Designing a full life without optimizing everything
On intention over efficiency, and why a good life quietly resists being turned into a dashboard.
There is a particular modern temptation to treat a life like a system to be optimized: track the habits, score the days, squeeze the inefficiencies, turn every corner of living into a dashboard with a number going up. It is seductive, and it quietly hollows out the very things it claims to improve.
When optimization eats meaning
Optimization needs a metric, and a metric needs everything to be comparable. But much of what makes a life full, a slow conversation, an aimless walk, a hobby you are gloriously bad at, resists measurement, and so it gets optimized away, not because it lacks value but because it lacks a number. What cannot be counted starts to feel like it does not count.

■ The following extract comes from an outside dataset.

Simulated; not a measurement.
{"material": "amorphous SiO₂/largely crystalline HfO₂ with an oxide layer of 50% Y and 50% Zr", "family": "dipole layers between amorphous silica and largely crystalline hafnia", "design": {"dopant": "Y", "codopant": "Zr", "share": 50}, "added_cations_1e14_per_cm2": {"Y": 3.63, "Zr": 3.63}, "method": "Learned potentials made this structure. NEP89 quenched the two films, and PET-MAD relaxed them, and then, with every mass set to 25 u, melted the middle of the stack at 5000 K, held it at 3200 K for 4.5 ps, cooled it to 1400 K in 9 ps and then to 100 K, and relaxed it. r²SCAN at 500 eV (PAW, Γ point, dipole correction) then relaxed it for up to 12 steps, towards 0.12 eV/Å. Atoms tagged 0 stayed where the potentials put them, and those tagged 2 moved as one body. The undoped stacks' and crystalline oxides' values were calculated beforehand in the DFT code, with the same PAW files. A threshold shift is the vacuum step of a blank, which is the same stack with a layer of HfO₂, less this stack's.", "check_against_measurements": "This method missed its check: for six elements, differences between mean shifts were 0.32 V off, where 0.25 was allowed and predicting no change gives 0.44. That supports a large change's direction, and not its size. The other quantities are unchecked. Measured with Y alone, in other stacks: −0.14 V for 0.1 nm of its oxide, and −0.22 V for 0.7 nm (Zheng et al., IEEE Transactions on Electron Devices, 2022). No measured shift was compared for Zr.", "limits": "There is no silicon channel, gate metal or fixed charge, and the layer was put at the interface by hand. The potentials have no explicit long-range electrostatics. PET-MAD's energies favour large dipoles more than r²SCAN's do, so it probably exaggerates differences between layers. The slab's free faces can set its gap. The melt's height is fixed by an assumed volume for each oxide, which the added thickness mostly repeats.", "note": "This is one small glass. Its step scatters from glass to glass by 0.6 to 1.2 V, depending on the layer, so only the mean of many is a prediction. A state's shares are as the DFT code divides it among the atoms, and another division would give other shares.", "zero_of_the_shifts": "The blank only adds HfO₂ to HfO₂, which should shift nothing, yet its vacuum step lies 0.26 ± 0.05 V from that of the stack with no layer, for an unknown cause. So the zero of these shifts is unsure by about that much, and those from the blank were mostly more negative than the measured ones.", "threshold_shift_of_all_cells_V": {"mean": -0.286, "standard_error": 0.068, "cells": 128, "mean_from_the_stack_with_no_layer": -0.021}, "r2SCAN": {"vacuum_step_hafnia_less_silica_eV": -0.441, "slab_gap_eV": 4.237, "highest_filled_state_shares": {"O": 0.95, "Si": 0.0, "Hf": 0.02, "Y": 0.01, "Zr": 0.01}, "lowest_empty_state_shares": {"O": 0.43, "Si": 0.02, "Hf": 0.09, "Y": 0.04, "Zr": 0.42}, "threshold_shift_V": -0.613, "largest_force_left_eV_per_angstrom": 0.103, "dopants": {"Y": {"effective_coordination_number": 5.83, "oxygen_bond_angstrom": 2.288, "share_of_its_oxygens_on_Si": 0.41, "share_of_its_oxygens_on_Hf": 0.5}, "Zr": {"effective_coordination_number": 4.79, "oxygen_bond_angstrom": 2.054, "share_of_its_oxygens_on_Si": 0.16, "share_of_its_oxygens_on_Hf": 0.68}}, "Si_O_Si_bridges": 44, "oxygens_on_one_Si": 8, "O_O_bonds": 0}, "structure_from_the_learned_potentials": {"cell_angstrom": [10.5, 10.5, 29.0], "elements": "O Si O O O Si Si Si Si O O Si O O Si O O Si O O O Si O O O O O Si Si Si O O O O O Si O Si O Si O O O Si Si O O O Si Si O O Si O Si O O O O O O Si O O Si O O O O O O Si Hf O O Hf O Hf O Hf O O Hf O Hf O O O O O Hf Hf Hf O O Hf O O O Hf O Hf O Hf O O O O Hf Hf Hf Hf O Hf O O O Hf O O O O O Hf O Hf O O O O Hf O O O O Hf O O O O O Hf O O O Y O Y Y O O O Zr Zr O O O O Zr O O Zr O O O Y", "tags": "0001011010000111101011011110001101000101110000011001111010000110010101112222112111222211111122212211222211112211122221122121221111122111212222111111111111111111111111", "positions_angstrom": [[9.705, 2.914, 5.208], [5.353, 4.503, 6.619], [2.316, 9.972, 5.733], [6.162, 3.523, 10.541], [0.91, 6.389, 7.549], [8.439, 6.018, 12.103], [5.536, 8.875, 10.979], [0.956, 6.766, 5.95], [2.795, 7.428, 11.249], [6.154, 0.969, 7.815], [7.594, 1.298, 5.646], [10.492, 2.656, 8.359], [0.578, 3.699, 7.263], [6.92, 8.494, 10.156], [4.844, 2.562, 10.986], [1.764, 7.3, 9.987], [2.021, 10.205, 10.318], [9.18, 1.547, 5.985], [5.17, 10.131, 10.043], [6.654, 5.392, 6.24], [1.002, 3.978, 11.709], [2.037, 10.081, 11.98], [1.204, 1.643, 8.736], [0.508, 10.492, 12.43], [6.892, 6.037, 12.642], [5.456, 1.805, 12.266], [8.838, 4.417, 11.846], [7.882, 5.614, 7.245], [3.874, 9.891, 6.27], [2.011, 6.292, 8.734], [9.383, 6.557, 13.286], [6.301, 6.097, 9.869], [5.508, 2.968, 6.102], [2.731, 5.916, 11.986], [10.183, 0.298, 5.635], [0.75, 9.684, 6.198], [4.953, 0.424, 5.567], [7.512, 7.144, 9.564], [9.308, 1.839, 7.583], [2.41, 4.541, 11.099], [9.967, 10.495, 10.007], [3.595, 3.522, 11.401], [0.666, 5.363, 5.126], [6.073, 1.426, 6.249], [3.725, 6.947, 6.432], [9.153, 5.271, 6.401], [5.13, 4.514, 8.24], [2.229, 4.866, 9.513], [10.044, 3.572, 11.157], [10.303, 4.247, 5.942], [4.221, 5.457, 5.974], [10.012, 3.602, 9.564], [0.915, 0.078, 9.19], [8.493, 0.116, 12.52], [6.303, 4.591, 9.332], [3.804, 10.355, 7.834], [9.544, 2.079, 11.513], [2.442, 7.147, 5.496], [4.506, 8.368, 6.195], [0.769, 9.697, 7.832], [0.193, 8.203, 5.733], [6.394, 5.468, 14.109], [5.694, 9.194, 12.518], [7.91, 7.113, 7.896], [4.909, 0.551, 8.783], [2.174, 8.468, 12.303], [7.689, 4.542, 8.466], [4.397, 1.892, 9.575], [3.37, 6.848, 8.028], [3.125, 0.392, 12.755], [8.689, 6.701, 10.637], [9.73, 0.438, 11.55], [0.928, 6.59, 23.435], [0.919, 2.587, 21.867], [0.927, 5.113, 22.051], [4.426, 1.336, 23.448], [1.121, 1.197, 17.791], [2.064, 1.537, 16.006], [2.677, 5.439, 23.867], [1.218, 2.282, 19.668], [6.454, 2.666, 16.543], [2.484, 3.547, 15.508], [6.175, 3.999, 22.341], [6.178, 0.187, 23.874], [0.924, 1.332, 23.447], [7.924, 10.366, 22.053], [2.893, 1.21, 19.83], [2.741, 3.739, 20.224], [2.608, 8.729, 20.189], [6.714, 6.548, 15.293], [5.369, 7.55, 16.526], [4.565, 2.282, 19.745], [7.926, 6.588, 23.438], [4.422, 7.836, 21.86], [0.926, 10.368, 22.046], [9.941, 5.039, 18.549], [2.674, 2.629, 23.822], [7.921, 2.589, 21.862], [1.056, 3.785, 18.279], [9.889, 0.008, 18.156], [6.178, 7.879, 23.815], [7.925, 1.337, 23.446], [4.427, 10.364, 22.058], [2.676, 3.997, 22.346], [9.661, 3.922, 20.266], [6.178, 3.605, 20.255], [4.191, 1.625, 15.55], [4.872, 4.887, 14.27], [6.175, 9.25, 22.343], [9.675, 9.253, 22.332], [6.772, 0.603, 16.887], [2.899, 4.939, 18.495], [7.275, 4.121, 14.292], [4.426, 6.583, 23.442], [2.669, 7.882, 23.812], [9.668, 2.633, 23.823], [7.921, 7.838, 21.853], [0.798, 7.918, 19.682], [3.764, 8.2, 17.78], [9.677, 5.444, 23.865], [4.425, 5.112, 22.052], [8.379, 3.757, 18.159], [9.676, 7.884, 23.802], [4.44, 7.925, 19.695], [4.422, 2.585, 21.862], [2.674, 9.25, 22.338], [3.781, 7.594, 15.198], [9.318, 6.796, 19.327], [5.756, 9.471, 16.232], [6.104, 9.025, 20.284], [7.787, 8.207, 19.495], [9.677, 0.189, 23.863], [6.176, 5.437, 23.866], [9.716, 9.215, 20.082], [9.687, 1.397, 19.566], [7.901, 2.648, 19.721], [2.671, 0.187, 23.866], [6.286, 7.338, 18.379], [7.925, 5.116, 22.05], [0.928, 7.838, 21.849], [6.173, 2.63, 23.816], [9.674, 4.001, 22.346], [7.976, 9.658, 18.122], [4.01, 6.062, 19.621], [6.318, 1.371, 18.907], [7.52, 2.382, 12.852], [2.771, 10.127, 15.702], [4.854, 10.481, 14.035], [8.485, 3.389, 15.98], [0.534, 0.825, 15.109], [1.301, 6.278, 18.634], [9.491, 5.444, 16.498], [9.638, 7.015, 15.21], [4.67, 3.462, 16.065], [1.133, 7.036, 15.362], [8.789, 1.073, 16.712], [0.736, 8.927, 17.886], [4.03, 3.175, 18.02], [2.289, 8.468, 16.432], [9.148, 2.317, 14.235], [7.029, 0.732, 14.748], [9.186, 0.311, 14.598], [3.929, 5.468, 16.757], [9.264, 8.902, 15.458], [4.292, 7.79, 10.804], [2.819, 5.651, 14.681]]}, "structure_after_r2SCAN": {"cell_angstrom": [10.5, 10.5, 29.0], "elements": "O Si O O O Si Si Si Si O O Si O O Si O O Si O O O Si O O O O O Si Si Si O O O O O Si O Si O Si O O O Si Si O O O Si Si O O Si O Si O O O O O O Si O O Si O O O O O O Si Hf O O Hf O Hf O Hf O O Hf O Hf O O O O O Hf Hf Hf O O Hf O O O Hf O Hf O Hf O O O O Hf Hf Hf Hf O Hf O O O Hf O O O O O Hf O Hf O O O O Hf O O O O Hf O O O O O Hf O O O Y O Y Y O O O Zr Zr O O O O Zr O O Zr O O O Y", "tags": "0001011010000111101011011110001101000101110000011001111010000110010101112222112111222211111122212211222211112211122221122121221111122111212222111111111111111111111111", "positions_angstrom": [[9.705, 2.914, 5.208], [5.353, 4.503, 6.619], [2.316, 9.972, 5.733], [6.181, 3.525, 10.52], [0.91, 6.389, 7.549], [8.679, 6.133, 11.947], [5.568, 8.889, 10.975], [0.956, 6.766, 5.95], [2.799, 7.474, 11.196], [6.154, 0.969, 7.815], [7.594, 1.298, 5.646], [10.492, 2.656, 8.359], [0.578, 3.699, 7.263], [6.947, 8.504, 10.149], [4.852, 2.57, 10.942], [1.757, 7.335, 9.951], [2.026, 10.208, 10.287], [9.18, 1.547, 5.985], [5.196, 10.142, 10.034], [6.654, 5.392, 6.24], [1.061, 3.954, 11.684], [2.041, 10.113, 11.944], [1.204, 1.643, 8.736], [0.497, 10.54, 12.389], [7.144, 6.255, 12.452], [5.467, 1.771, 12.177], [8.94, 4.509, 11.76], [7.882, 5.614, 7.245], [3.874, 9.891, 6.27], [2.011, 6.292, 8.734], [9.679, 6.706, 13.06], [6.347, 6.111, 9.869], [5.508, 2.968, 6.102], [2.729, 5.964, 11.932], [10.183, 0.298, 5.635], [0.75, 9.684, 6.198], [4.953, 0.424, 5.567], [7.546, 7.17, 9.536], [9.308, 1.839, 7.583], [2.443, 4.558, 11.088], [9.964, 10.448, 9.949], [3.651, 3.572, 11.377], [0.666, 5.363, 5.126], [6.073, 1.426, 6.249], [3.725, 6.947, 6.432], [9.153, 5.271, 6.401], [5.13, 4.514, 8.24], [2.248, 4.878, 9.504], [10.101, 3.593, 11.114], [10.303, 4.247, 5.942], [4.221, 5.457, 5.974], [10.063, 3.673, 9.518], [0.918, 0.077, 9.172], [8.505, 0.216, 12.45], [6.312, 4.609, 9.329], [3.804, 10.355, 7.834], [9.592, 2.094, 11.359], [2.442, 7.147, 5.496], [4.506, 8.368, 6.195], [0.769, 9.697, 7.832], [0.193, 8.203, 5.733], [6.514, 5.739, 13.854], [5.741, 9.206, 12.502], [7.91, 7.113, 7.896], [4.909, 0.551, 8.783], [2.162, 8.495, 12.26], [7.689, 4.542, 8.466], [4.38, 1.901, 9.541], [3.37, 6.848, 8.028], [3.146, 0.42, 12.674], [8.841, 6.769, 10.459], [9.721, 0.461, 11.459], [1.198, 6.902, 23.093], [1.19, 2.899, 21.525], [1.198, 5.425, 21.709], [4.696, 1.648, 23.106], [1.337, 1.498, 17.531], [2.343, 2.001, 15.796], [2.948, 5.751, 23.525], [1.456, 2.616, 19.356], [6.662, 2.875, 16.38], [2.717, 4.03, 15.349], [6.446, 4.311, 21.999], [6.448, 0.499, 23.532], [1.195, 1.644, 23.105], [8.194, 10.678, 21.711], [3.146, 1.547, 19.513], [3.008, 4.067, 19.861], [2.877, 9.025, 19.864], [6.924, 6.778, 15.037], [5.569, 7.764, 16.27], [4.814, 2.608, 19.4], [8.197, 6.9, 23.096], [4.693, 8.148, 21.518], [1.196, 10.68, 21.704], [10.216, 5.336, 18.218], [2.945, 2.941, 23.48], [8.192, 2.901, 21.52], [1.315, 4.076, 17.918], [10.152, 0.305, 17.924], [6.449, 8.19, 23.473], [8.196, 1.649, 23.104], [4.697, 10.676, 21.717], [2.946, 4.309, 22.004], [9.97, 4.232, 19.927], [6.434, 3.932, 19.909], [4.374, 2.11, 15.006], [4.956, 5.324, 13.872], [6.446, 9.562, 22.001], [9.945, 9.565, 21.99], [7.048, 0.824, 16.646], [3.175, 5.229, 18.119], [7.12, 4.25, 14.17], [4.697, 6.895, 23.1], [2.94, 8.193, 23.471], [9.939, 2.945, 23.482], [8.192, 8.15, 21.511], [1.071, 8.195, 19.364], [3.984, 8.477, 17.503], [9.947, 5.756, 23.523], [4.696, 5.424, 21.71], [8.643, 4.054, 17.858], [9.947, 8.196, 23.461], [4.703, 8.195, 19.39], [4.693, 2.897, 21.52], [2.945, 9.562, 21.996], [3.981, 8.012, 14.924], [9.599, 7.092, 19.001], [5.945, 9.742, 16.034], [6.372, 9.32, 19.946], [8.049, 8.479, 19.191], [9.948, 0.501, 23.521], [6.447, 5.749, 23.524], [9.988, 9.508, 19.765], [9.916, 1.699, 19.303], [8.136, 2.94, 19.406], [2.942, 0.499, 23.524], [6.557, 7.61, 18.073], [8.196, 5.428, 21.708], [1.199, 8.15, 21.507], [6.443, 2.942, 23.475], [9.944, 4.313, 22.004], [8.248, 9.932, 17.822], [4.274, 6.338, 19.266], [6.588, 1.639, 18.679], [7.505, 2.401, 12.76], [3.072, 10.586, 15.596], [4.927, 10.615, 13.949], [8.634, 3.689, 15.719], [0.86, 1.354, 14.798], [1.576, 6.57, 18.291], [9.702, 5.742, 16.178], [9.89, 7.334, 14.957], [5.02, 3.807, 15.681], [1.35, 7.408, 15.167], [9.076, 1.366, 16.437], [1.003, 9.248, 17.612], [4.257, 3.442, 17.624], [2.54, 8.867, 16.188], [9.271, 2.619, 13.96], [7.227, 0.999, 14.565], [9.538, 0.654, 14.418], [4.346, 5.845, 16.456], [9.578, 9.242, 15.231], [4.307, 7.814, 10.782], [2.989, 6.023, 14.453]]}, "run_times": ["melt and quench of 2 cells with the learned potential PET-MAD, 64 runs (166 atoms): 2,063 to 6,118 s each on 4 vCPUs (AMD EPYC, Intel Xeon).", "r²SCAN relaxation, 128 runs (166 atoms): 125 to 1,102 s each on 16 vCPUs (AMD EPYC, Intel Xeon).", "HSE06 single point, 4 runs (166 atoms): 423 to 1,475 s each on 16 vCPUs (AMD EPYC, Intel Xeon)."]}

Not everything that matters can be measured, and the instinct to optimize quietly deletes whatever refuses to become a metric.
The dashboard fallacy
A full life is not an under-optimized one; it is a considered one. The goal is not maximum output per hour. It is a shape you would actually want to live inside, with room for depth, curiosity, rest, and the unproductive pleasures that turn out to be the point.
Intention over efficiency
The alternative to optimizing everything is not drifting; it is designing with intention. Decide, in your own words, what a full season looks like, and let that, rather than a productivity score, be the thing you organize around. Ask of a new commitment not "is this efficient?" but "does this belong in the life I am trying to build?"
Some things deserve to be done slowly and well, or not at all. A life designed only for efficiency is very good at producing a life no one particularly wanted.
A full life is not an optimized one. It is a considered one.